The preparation period for the Great Lent has started, and in today’s readings we hear the familiar words: “Two men went up to the temple to pray”. Many of us are at Church today, but the Lord sees only two. And so it will be in the coming weeks: two sons of the same father, two men standing on the right and left side of the Judge’s throne, one destined for eternal life, and the other for eternal torment.

For now, they are just two people who came to the temple: one a Pharisee and the other a tax collector. In the end, the ruthless and self-serving tax collector went home more justified before God than the Pharisee who conformed to the strictest sect of our religion, to quote Apostle Paul.

But is it the only thing that should surprise us? Is not it surprising, for example, that, as Apostle Paul taught, everyone who wants to live a godly life in Christ Jesus will be persecuted, while evildoers and impostors will go from bad to worse, deceiving and being deceived. In God’s world and church life, surprises and mysteries are abundant. As we say in our prayer “Let your will be done”, we ought to have already become accustomed to the feeling of surprise and astonishment and then to the tears of joy and gratitude at the unexpected outcome reflective of His ultimate wisdom.

But let us go back to the Pharisee and the tax collector and consider the mystery of each. The Lord opens up to us the content of the Pharisee’s silent prayer: “God, I thank you that I am not like other people—robbers, evildoers, adulterers—or even like this tax collector. I fast twice a week and give a tenth of all I get.” As we hear this prayer, we feel as if the Pharisee is hiding behind the wall of other people’s sins. This wall seemed nice and comfortable, as it made him feel good – how gratifying! Yet behind this wall, there is no way to see God!

As for the tax collector… He also has a wall before him, but it is of his sins. They are his own. He has no-one to turn away from or move away from in disdain. At the temple, he is always mindful who he is and before Whom he is standing. He would not even look up to heaven, but beats his breast and says time and again, ‘God, have mercy on me, a sinner.’

Jesus told this parable “to some who were confident of their own righteousness and looked down on everyone else.” (Luke 18:9). He showed us that just as it is impossible to look ahead and behind at the same time, one cannot see simultaneously one’s own sins and the sins of others. By keeping ourselves busy weighing others’ sins, we close our eyes to ours and our repentance before God. Yet seeing one’s sins for what they are, one will forget about all else, and will, like the tax collector, beat one’s breast and say, ‘God, have mercy on me, a sinner.’

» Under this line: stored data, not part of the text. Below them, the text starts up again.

Relaxed surfaces of AgBa2O3 (Immm)

Miller indices refer to the conventional cell with roughly a = 3.8 Å, b = 4.3 Å, c = 13.7 Å. A slab's termination, or an adsorbate's site, needn't be the most stable one. Unless it was free, the lattice is the bulk crystal's, which may come from another functional.

A (110) slab with H added as an adsorbate (8 Ag, 16 Ba, 1 H and 24 O atoms, net moment 1 μB), relaxed in RPBE with the first 35 atoms held:
49
Lattice="7.4434 0 0 -2.8393 10.7649 0 0 0 27.4028" pbc="T T F"
O 3.855 9.057 7.072
Ag 2.249 5.188 8.065
Ba 5.328 7.352 8.085
Ba 1.624 8.86 8.083
Ag 4.555 10.683 8.11
Ba 3.126 1.843 8.214
Ba -0.799 3.583 8.19
O 4.183 4.306 8.21
O 0.295 6.008 8.188
O 5.435 0.764 8.292
O -0.929 9.858 8.277
O 0.63 1.488 9.26
O 2.985 6.998 9.671
O 3.304 2.106 10.922
Ag 1.297 3.038 10.936
O -0.741 3.893 10.889
Ba 0.594 6.486 10.934
Ba 5.792 1.156 11.011
Ba 4.247 4.944 10.968
O -1.878 7.599 10.965
Ag 3.613 8.429 10.999
O 1.656 9.251 11.006
Ba -0.822 10.317 10.993
O 4.253 9.866 12.35
O 1.965 4.67 12.553
Ba 3.265 2.616 13.891
Ba -0.404 4.219 13.91
O 4.562 5.285 13.896
Ag 2.604 6.107 13.904
O 0.652 6.938 13.938
Ba 1.97 9.592 13.935
Ag 0.316 0.734 13.967
O 5.753 1.665 13.98
Ba -1.82 8.051 13.969
O -0.485 10.643 14.014
O 3.215 7.511 15.27
O 0.946 2.204 15.459
O 3.687 3.06 16.626
O -0.351 4.779 16.64
Ba 2.427 0.221 16.7
Ba 5.948 1.939 16.692
O -1.469 8.554 16.686
O 2.046 10.238 16.664
Ag 1.65 3.877 16.84
Ba 4.609 5.647 16.821
Ba 0.856 7.209 16.827
Ag 3.992 9.355 16.821
O 2.569 6.038 18.431
H 2.388 5.636 19.293

A (110) slab with H added as an adsorbate (8 Ag, 16 Ba, 1 H and 24 O atoms, net moment 1 μB), relaxed in RPBE with the first 35 atoms held:
49
Lattice="7.4434 0 0 -2.8393 10.7649 0 0 0 27.4028" pbc="T T F"
O 3.855 9.057 7.072
Ag 2.249 5.188 8.065
Ba 5.328 7.352 8.085
Ba 1.624 8.86 8.083
Ag 4.555 10.683 8.11
Ba 3.126 1.843 8.214
Ba -0.799 3.583 8.19
O 4.183 4.306 8.21
O 0.295 6.008 8.188
O 5.435 0.764 8.292
O -0.929 9.858 8.277
O 0.63 1.488 9.26
O 2.985 6.998 9.671
O 3.304 2.106 10.922
Ag 1.297 3.038 10.936
O -0.741 3.893 10.889
Ba 0.594 6.486 10.934
Ba 5.792 1.156 11.011
Ba 4.247 4.944 10.968
O -1.878 7.599 10.965
Ag 3.613 8.429 10.999
O 1.656 9.251 11.006
Ba -0.822 10.317 10.993
O 4.253 9.866 12.35
O 1.965 4.67 12.553
Ba 3.265 2.616 13.891
Ba -0.404 4.219 13.91
O 4.562 5.285 13.896
Ag 2.604 6.107 13.904
O 0.652 6.938 13.938
Ba 1.97 9.592 13.935
Ag 0.316 0.734 13.967
O 5.753 1.665 13.98
Ba -1.82 8.051 13.969
O -0.485 10.643 14.014
O 3.223 7.56 15.22
O 0.947 2.371 15.574
O 3.775 2.917 16.537
Ba 2.395 0.279 16.676
Ba 5.961 1.867 16.735
O -1.501 8.589 16.717
O 1.995 10.134 16.739
Ag 1.755 3.842 16.891
Ba 4.432 5.717 16.89
Ba 0.95 7.44 16.87
Ag 3.981 9.348 16.857
O -0.624 4.609 17.289
O 2.217 5.632 17.923
H -0.121 4.829 18.094

A (110) slab (8 Ag, 16 Ba and 24 O atoms), relaxed in RPBE with the first 35 atoms held:
48
Lattice="7.4434 0 0 -2.8393 10.7649 0 0 0 27.4028" pbc="T T F"
O 3.855 9.057 7.072
Ag 2.249 5.188 8.065
Ba 5.328 7.352 8.085
Ba 1.624 8.86 8.083
Ag 4.555 10.683 8.11
Ba 3.126 1.843 8.214
Ba -0.799 3.583 8.19
O 4.183 4.306 8.21
O 0.295 6.008 8.188
O 5.435 0.764 8.292
O -0.929 9.858 8.277
O 0.63 1.488 9.26
O 2.985 6.998 9.671
O 3.304 2.106 10.922
Ag 1.297 3.038 10.936
O -0.741 3.893 10.889
Ba 0.594 6.486 10.934
Ba 5.792 1.156 11.011
Ba 4.247 4.944 10.968
O -1.878 7.599 10.965
Ag 3.613 8.429 10.999
O 1.656 9.251 11.006
Ba -0.822 10.317 10.993
O 4.253 9.866 12.35
O 1.965 4.67 12.553
Ba 3.265 2.616 13.891
Ba -0.404 4.219 13.91
O 4.562 5.285 13.896
Ag 2.604 6.107 13.904
O 0.652 6.938 13.938
Ba 1.97 9.592 13.935
Ag 0.316 0.734 13.967
O 5.753 1.665 13.98
Ba -1.82 8.051 13.969
O -0.485 10.643 14.014
O 3.231 7.537 15.233
O 0.984 2.282 15.647
O 3.624 3.013 16.611
O -0.296 4.674 16.626
Ba 2.41 0.186 16.714
Ba 5.93 1.929 16.688
O -1.52 8.528 16.717
O 2.031 10.229 16.694
Ag 1.663 3.854 16.794
Ba 4.594 5.677 16.821
Ba 0.89 7.186 16.819
Ag 3.967 9.346 16.84
O 2.362 5.479 17.833

A (110) slab with C added as an adsorbate (8 Ag, 16 Ba, 1 C and 24 O atoms, net moment 2 μB), relaxed in RPBE with the first 35 atoms held:
49
Lattice="7.4434 0 0 -2.8393 10.7649 0 0 0 27.4028" pbc="T T F"
O 3.855 9.057 7.072
Ag 2.249 5.188 8.065
Ba 5.328 7.352 8.085
Ba 1.624 8.86 8.083
Ag 4.555 10.683 8.11
Ba 3.126 1.843 8.214
Ba -0.799 3.583 8.19
O 4.183 4.306 8.21
O 0.295 6.008 8.188
O 5.435 0.764 8.292
O -0.929 9.858 8.277
O 0.63 1.488 9.26
O 2.985 6.998 9.671
O 3.304 2.106 10.922
Ag 1.297 3.038 10.936
O -0.741 3.893 10.889
Ba 0.594 6.486 10.934
Ba 5.792 1.156 11.011
Ba 4.247 4.944 10.968
O -1.878 7.599 10.965
Ag 3.613 8.429 10.999
O 1.656 9.251 11.006
Ba -0.822 10.317 10.993
O 4.253 9.866 12.35
O 1.965 4.67 12.553
Ba 3.265 2.616 13.891
Ba -0.404 4.219 13.91
O 4.562 5.285 13.896
Ag 2.604 6.107 13.904
O 0.652 6.938 13.938
Ba 1.97 9.592 13.935
Ag 0.316 0.734 13.967
O 5.753 1.665 13.98
Ba -1.82 8.051 13.969
O -0.485 10.643 14.014
O 3.256 7.581 15.264
O 0.986 2.296 15.571
O 3.61 2.981 16.61
O -0.313 4.638 16.61
O 1.988 10.056 16.64
Ba 5.968 1.906 16.74
O -1.593 8.397 16.656
Ba 2.387 0.209 16.759
Ag 1.653 3.835 16.769
Ba 4.596 5.614 16.845
Ag 3.908 9.189 16.827
Ba 0.853 7.171 16.852
O 2.345 5.466 17.803
C 4.499 10.555 18.236

A (110) slab with C added as an adsorbate (8 Ag, 16 Ba, 1 C and 24 O atoms), relaxed in RPBE with the first 35 atoms held:
49
Lattice="7.4434 0 0 -2.8393 10.7649 0 0 0 27.4028" pbc="T T F"
O 3.855 9.057 7.072
Ag 2.249 5.188 8.065
Ba 5.328 7.352 8.085
Ba 1.624 8.86 8.083
Ag 4.555 10.683 8.11
Ba 3.126 1.843 8.214
Ba -0.799 3.583 8.19
O 4.183 4.306 8.21
O 0.295 6.008 8.188
O 5.435 0.764 8.292
O -0.929 9.858 8.277
O 0.63 1.488 9.26
O 2.985 6.998 9.671
O 3.304 2.106 10.922
Ag 1.297 3.038 10.936
O -0.741 3.893 10.889
Ba 0.594 6.486 10.934
Ba 5.792 1.156 11.011
Ba 4.247 4.944 10.968
O -1.878 7.599 10.965
Ag 3.613 8.429 10.999
O 1.656 9.251 11.006
Ba -0.822 10.317 10.993
O 4.253 9.866 12.35
O 1.965 4.67 12.553
Ba 3.265 2.616 13.891
Ba -0.404 4.219 13.91
O 4.562 5.285 13.896
Ag 2.604 6.107 13.904
O 0.652 6.938 13.938
Ba 1.97 9.592 13.935
Ag 0.316 0.734 13.967
O 5.753 1.665 13.98
Ba -1.82 8.051 13.969
O -0.485 10.643 14.014
O 3.189 7.468 15.36
O 0.977 2.277 15.559
Ba 2.373 0.375 16.64
O -0.527 4.857 16.631
Ba 6.047 1.844 16.677
O 3.905 3.102 16.652
O -1.445 8.627 16.672
O 2 10.096 16.739
Ba 4.468 5.669 16.815
Ba 0.835 7.607 16.852
Ag 4 9.332 16.855
Ag 1.979 3.729 17.343
C 0.223 4.807 17.736
O -0.078 5.563 18.704

A (110) slab with N added as an adsorbate (8 Ag, 16 Ba, 1 N and 24 O atoms, net moment 1 μB), relaxed in RPBE with the first 35 atoms held:
49
Lattice="7.4434 0 0 -2.8393 10.7649 0 0 0 27.4028" pbc="T T F"
O 3.855 9.057 7.072
Ag 2.249 5.188 8.065
Ba 5.328 7.352 8.085
Ba 1.624 8.86 8.083
Ag 4.555 10.683 8.11
Ba 3.126 1.843 8.214
Ba -0.799 3.583 8.19
O 4.183 4.306 8.21
O 0.295 6.008 8.188
O 5.435 0.764 8.292
O -0.929 9.858 8.277
O 0.63 1.488 9.26
O 2.985 6.998 9.671
O 3.304 2.106 10.922
Ag 1.297 3.038 10.936
O -0.741 3.893 10.889
Ba 0.594 6.486 10.934
Ba 5.792 1.156 11.011
Ba 4.247 4.944 10.968
O -1.878 7.599 10.965
Ag 3.613 8.429 10.999
O 1.656 9.251 11.006
Ba -0.822 10.317 10.993
O 4.253 9.866 12.35
O 1.965 4.67 12.553
Ba 3.265 2.616 13.891
Ba -0.404 4.219 13.91
O 4.562 5.285 13.896
Ag 2.604 6.107 13.904
O 0.652 6.938 13.938
Ba 1.97 9.592 13.935
Ag 0.316 0.734 13.967
O 5.753 1.665 13.98
Ba -1.82 8.051 13.969
O -0.485 10.643 14.014

O 4.815 2.068 15.761
O 4.796 10.553 17.076
Zn 0.258 3.139 17.202
O 2.224 3.138 17.204
Zn 5.51 3.145 17.237
Zn 2.885 4.994 17.222
O 4.857 4.994 17.208
Zn 8.11 4.959 17.239
O 10.089 5.005 17.209
Zn 5.451 8.73 17.196
Zn 0.312 8.77 17.227
O 2.274 8.755 17.209
Zn 2.841 10.641 17.178
O 10.144 10.632 17.19
Zn 8.167 10.661 17.2
O 7.49 3.089 17.256
O 7.414 8.863 17.403
O 4.799 7.718 18.726
Zn 2.836 2.224 18.842
O 10.146 2.208 18.834
Zn 0.263 5.93 18.829
O 2.234 5.916 18.843
Zn 5.501 5.898 18.829
O 7.489 5.958 18.835
Zn 2.84 7.793 18.83
O 10.14 7.812 18.823
Zn 0.266 11.603 18.806
O 2.257 11.605 18.807
Cd 5.51 11.632 18.805
O 7.687 11.614 18.831
Zn 8.171 2.227 18.885
O 4.79 2.394 18.89
Zn 8.164 7.813 18.875
Zn 8.227 10.655 20.446
O 2.234 3.148 20.477
Zn 0.267 3.153 20.453
Zn 5.504 3.196 20.51
O 7.481 3.172 20.46
Zn 2.892 5.011 20.466
Zn 8.123 5.026 20.455
O 10.097 5.016 20.455
O 4.868 5.06 20.495
Zn 0.257 8.747 20.462
O 2.248 8.739 20.464
Cd 5.527 8.717 20.505
O 7.706 8.764 20.533
Zn 2.766 10.647 20.461
O 10.205 10.65 20.45
O 4.709 10.706 20.582
O 7.406 11.694 21.893
Zn 0.262 5.914 22.094
O 2.229 5.922 22.09
O 7.493 5.901 22.1
Zn 8.194 7.741 22.141
Zn 2.816 7.8 22.111
O 10.164 7.796 22.097
Zn 0.275 11.619 22.087
O 2.251 11.616 22.111
Zn 5.44 11.652 22.096
Zn 2.878 13.482 22.08
O 4.852 13.516 22.107
Zn 8.113 13.509 22.076
O 10.09 13.474 22.052
Zn 5.515 5.908 22.151
O 4.767 7.7 22.259
Zn 0.267 3.142 23.636
O 2.293 3.149 23.691
Zn 5.455 3.136 23.724
O 7.495 3.097 23.724
Zn 2.86 4.998 23.69
O 4.89 4.975 23.744
Zn 8.076 4.95 23.713
O 10.109 4.977 23.698
O 7.429 8.56 23.713
Zn 0.261 8.805 23.675
O 2.292 8.793 23.718
Zn 2.881 10.636 23.678
O 4.966 10.627 23.716
Cd 7.897 10.639 23.703
O 10.159 10.636 23.651
Zn 5.402 8.72 23.762

The alloy with the wall at one place (Cd10O120Zn110), relaxed in r2SCAN+rVV10:
240
Lattice="10.4756 0 0 0 11.2759 0 -0.0024 2.8464 24.5693" pbc="T T T"
O 0.272 10.533 0.727
O 2.811 3.121 0.845
Zn 10.093 3.146 0.823
O 0.196 4.985 0.815
O 2.854 8.742 0.846
Zn 10.138 8.713 0.806
Zn 2.282 10.599 0.84
Zn 4.831 3.112 0.879
O 8.061 3.057 0.877
O 5.427 4.945 0.926
Zn 7.451 4.897 0.922
Zn 2.225 4.969 0.87
Zn 4.861 8.748 0.87
O 5.403 10.602 0.874
Zn 7.43 10.614 0.909
O 8.123 8.822 1.035
O 0.296 7.698 2.33
Zn 10.061 5.878 2.439
Zn 2.251 7.782 2.442
O 2.811 0.296 2.468
Zn 4.804 0.286 2.472
O 7.878 0.307 2.53
Cd 10.054 0.328 2.455
Zn 2.237 2.192 2.469
O 5.408 2.153 2.478
Zn 7.383 2.195 2.493
O 0.282 2.373 2.475
O 2.83 5.901 2.484
Zn 4.8 5.912 2.486
O 8.077 5.919 2.474
O 5.427 7.773 2.451
Zn 7.401 7.772 2.509
O 2.829 3.116 4.115
Zn 4.801 3.118 4.081
O 8.08 3.124 4.085
Zn 10.058 3.159 4.125
O 0.206 5.032 4.116
Zn 2.179 4.982 4.105
O 5.468 4.958 4.06
Zn 7.44 4.991 4.106
O 2.807 8.713 4.11
Zn 4.803 8.714 4.066
O 7.885 8.749 4.138
Cd 10.058 8.703 4.109
Zn 2.293 10.629 4.136
O 5.352 10.607 4.116
Zn 7.336 10.624 4.153
O 0.348 10.711 4.266
O 5.454 7.698 5.605
O 0.217 2.212 5.736
Zn 2.191 2.178 5.726
O 5.466 2.184 5.669
Zn 7.44 2.172 5.687
O 2.825 5.899 5.737
Zn 4.8 5.86 5.667
O 8.079 5.916 5.72
Zn 2.192 7.771 5.746
Zn 4.81 11.62 5.715
O 8.082 11.581 5.706
Zn 10.049 5.876 5.777
Zn 7.418 7.766 5.763
O 2.842 11.59 5.773
Zn 10.057 11.621 5.793
O 0.237 7.701 5.915
O 5.515 4.894 7.207
Zn 4.816 3.069 7.295
O 8.082 3.079 7.303
Zn 2.148 4.966 7.342
Zn 7.479 4.952 7.334
Cd 4.811 8.819 7.342
O 8.052 8.775 7.338
O 2.836 3.113 7.352
Zn 10.05 3.077 7.385
O 0.175 4.946 7.402
O 2.64 8.77 7.381
Zn 10.052 8.764 7.415
O 0.162 10.65 7.41
Zn 2.137 10.672 7.371
Zn 7.499 10.674 7.356
O 5.541 10.851 7.351
Zn 7.422 2.18 8.922
O 0.251 2.152 8.986
Zn 2.223 2.171 8.972
O 5.444 2.231 8.961
O 2.644 5.931 8.982
Cd 4.822 5.864 9.007
O 8.045 5.925 8.956
Zn 10.04 5.921 9.002
O 0.126 7.808 9.049
Zn 2.096 7.817 9.008
Zn 7.52 7.819 8.98
O 2.851 11.575 8.983
Zn 4.832 11.634 8.994
O 8.07 11.589 9.006
Zn 10.044 11.581 9.041
O 5.572 7.877 9.119
O 8.174 3.218 10.398
O 2.797 3.123 10.614
Zn 4.783 3.095 10.601
Zn 10.127 3.125 10.588
O 0.177 5.012 10.648
Zn 2.145 4.987 10.635
Zn 7.486 5.028 10.634
O 2.822 8.749 10.598
O 8.092 8.732 10.614
Zn 4.798 8.781 10.646
O 0.251 10.615 10.613
Zn 2.218 10.626 10.593
O 5.447 10.632 10.575
Zn 7.425 10.578 10.583
Zn 10.053 8.767 10.68
O 5.525 4.889 10.825
O 5.367 2.061 12.119
O 0.167 2.172 12.242
Zn 2.225 2.157 12.229
Cd 7.61 2.164 12.177
O 2.765 5.938 12.217
Zn 2.248 7.807 12.216
O 5.392 7.821 12.229
Zn 7.425 7.793 12.186
O 8.17 11.39 12.175
Zn 4.802 11.517 12.182
Zn 10.177 11.543 12.238
O 2.76 11.565 12.228
Zn 4.809 5.984 12.258
O 8.072 5.956 12.264
Zn 10.103 5.979 12.256
O 0.218 7.825 12.267
O 7.426 8.83 13.843
O 2.335 8.754 13.947
Zn 5.412 8.787 13.942
O 4.858 10.647 13.931
Zn 0.228 3.129 13.978
O 2.291 3.115 13.968
Cd 5.311 3.117 13.987
Zn 2.754 5.023 13.971
Zn 8.115 4.989 13.988
O 10.159 4.999 13.977
O 4.755 5.165 14.012
Zn 0.308 8.787 13.983
Zn 2.833 10.632 13.974
Zn 8.118 10.617 13.956
O 10.16 10.621 13.984
O 7.562 3.154 14.081
Zn 5.512 11.528 15.545
Zn 2.825 2.162 15.625
Zn 8.125 2.164 15.643
O 10.112 2.18 15.59
O 7.42 5.785 15.618
Zn 0.282 5.924 15.603
O 2.25 5.948 15.613
Zn 5.46 5.959 15.617
Zn 2.891 7.814 15.582
O 4.882 7.831 15.556
Cd 8.104 7.829 15.607
O 10.277 7.822 15.593
Zn 0.253 11.585 15.579
O 2.219 11.573 15.567
O 7.502 11.56 15.565
O 4.79 2.057 15.792
O 4.799 10.549 17.08
Zn 0.244 3.144 17.205
O 2.21 3.143 17.211
Zn 2.88 4.997 17.225
O 4.851 4.998 17.215
Zn 8.103 4.957 17.25
O 10.08 5.009 17.216
Zn 5.46 8.729 17.203
Zn 0.31 8.773 17.235
O 2.272 8.754 17.21
Zn 2.846 10.637 17.19
O 10.14 10.635 17.204
Zn 8.165 10.66 17.203
O 7.481 3.089 17.261
Zn 5.503 3.15 17.25
O 7.422 8.86 17.399
O 4.798 7.721 18.73
Zn 2.829 2.228 18.847
O 10.141 2.209 18.838
Zn 0.26 5.932 18.835
O 2.231 5.918 18.846
Zn 5.496 5.899 18.837
O 7.484 5.959 18.842
Zn 2.839 7.796 18.834
O 10.139 7.814 18.829
Zn 0.264 11.606 18.817
O 2.256 11.607 18.811
Cd 5.504 11.636 18.809
O 7.681 11.612 18.833
Zn 8.166 2.225 18.89
O 4.783 2.397 18.902
Zn 8.163 7.814 18.878
Zn 0.262 3.155 20.458
O 2.229 3.151 20.483
Zn 5.501 3.197 20.52
O 7.478 3.173 20.464
Zn 2.888 5.013 20.471
Zn 8.119 5.027 20.461
O 10.094 5.018 20.459
O 4.865 5.061 20.503
Zn 0.254 8.748 20.468
O 2.246 8.741 20.467
Cd 5.524 8.718 20.513
O 7.704 8.764 20.536
Zn 2.763 10.649 20.468
Zn 8.224 10.655 20.451
O 10.201 10.651 20.458
O 4.707 10.707 20.587
O 7.403 11.694 21.897
Zn 0.261 5.914 22.099
O 2.228 5.924 22.095
O 7.491 5.902 22.106
Zn 8.193 7.742 22.146
Zn 2.814 7.801 22.115
O 10.163 7.796 22.102
Zn 0.273 11.62 22.095
O 2.248 11.618 22.117
Zn 5.437 11.652 22.102
Zn 2.876 13.484 22.086
O 4.849 13.516 22.116
Zn 8.111 13.509 22.081
O 10.088 13.475 22.057
Zn 5.514 5.909 22.158
O 4.765 7.701 22.267
Zn 0.266 3.142 23.641
Zn 5.454 3.135 23.732
O 7.494 3.098 23.728
O 2.292 3.152 23.696
Zn 2.861 5.001 23.695
Zn 8.076 4.951 23.718
O 10.108 4.977 23.701
O 7.429 8.561 23.718
Zn 0.26 8.805 23.68
O 2.291 8.796 23.721
Zn 2.881 10.639 23.685
O 4.966 10.626 23.722
Cd 7.895 10.64 23.709
O 10.157 10.636 23.656
O 4.891 4.975 23.752
Zn 5.401 8.719 23.772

The tax collector sensed himself poor in the spirit; he needed God to cover himself, to hide his ‘shameful nakedness’ (Revelation .3:18). The Tax collector is open to God and ready to partake of His boundless mercy, and by doing so, he gets the promise of his future richness in the Lord. The Pharisee left with nothing, for he was convinced that he had it all, and he needed no God. So the Lord, like in the song of the Most Holy Virgin, “filled the hungry with good things but has sent the rich away empty.”

It would not have been so bad if the Pharisee had at least thanked God for His help in the struggle with his sins. Yet it is obvious that the Pharisee had not struggled, he had not worked hard or shed a drop of his sweat or blood. He had it from his birth, for free. Like the lazy servant, who received from the Lord one bag of gold and gained nothing, he declares boldly: “See, here is what belongs to you!” (Matthew.25:25). The Pharisee prides himself on not having the sins like “other people”. But what virtues does he have? Only that he fasts twice a week and gives a tenth of all he gets!

The Holy Church instructs us not to observe a fast the Wednesday and Friday of this week. This should remind us that fasting on Wednesday and Fridays – and even giving away a tenth of our earnings – will be meaningless if we have neglected the more important matters of the law — justice, mercy and faithfulness (Matthew 23:23). The three things that matter most are justice for oneself, mercy for the sinners and faithfulness to God to Whom all are of value. They are to be done first, without neglecting the rest.

Yet some are still fasting this week, against the Church’s instructions. Why? It could be that they, like the Pharisee from the Parable have nothing to their name. All they have is a pretence, a form and an outward impression to make and take pride in. Take them away, and they will be left naked and worthless, but not before God, but rather before all these other people over whom they had exalted themselves and with whom they had preferred to have nothing in common.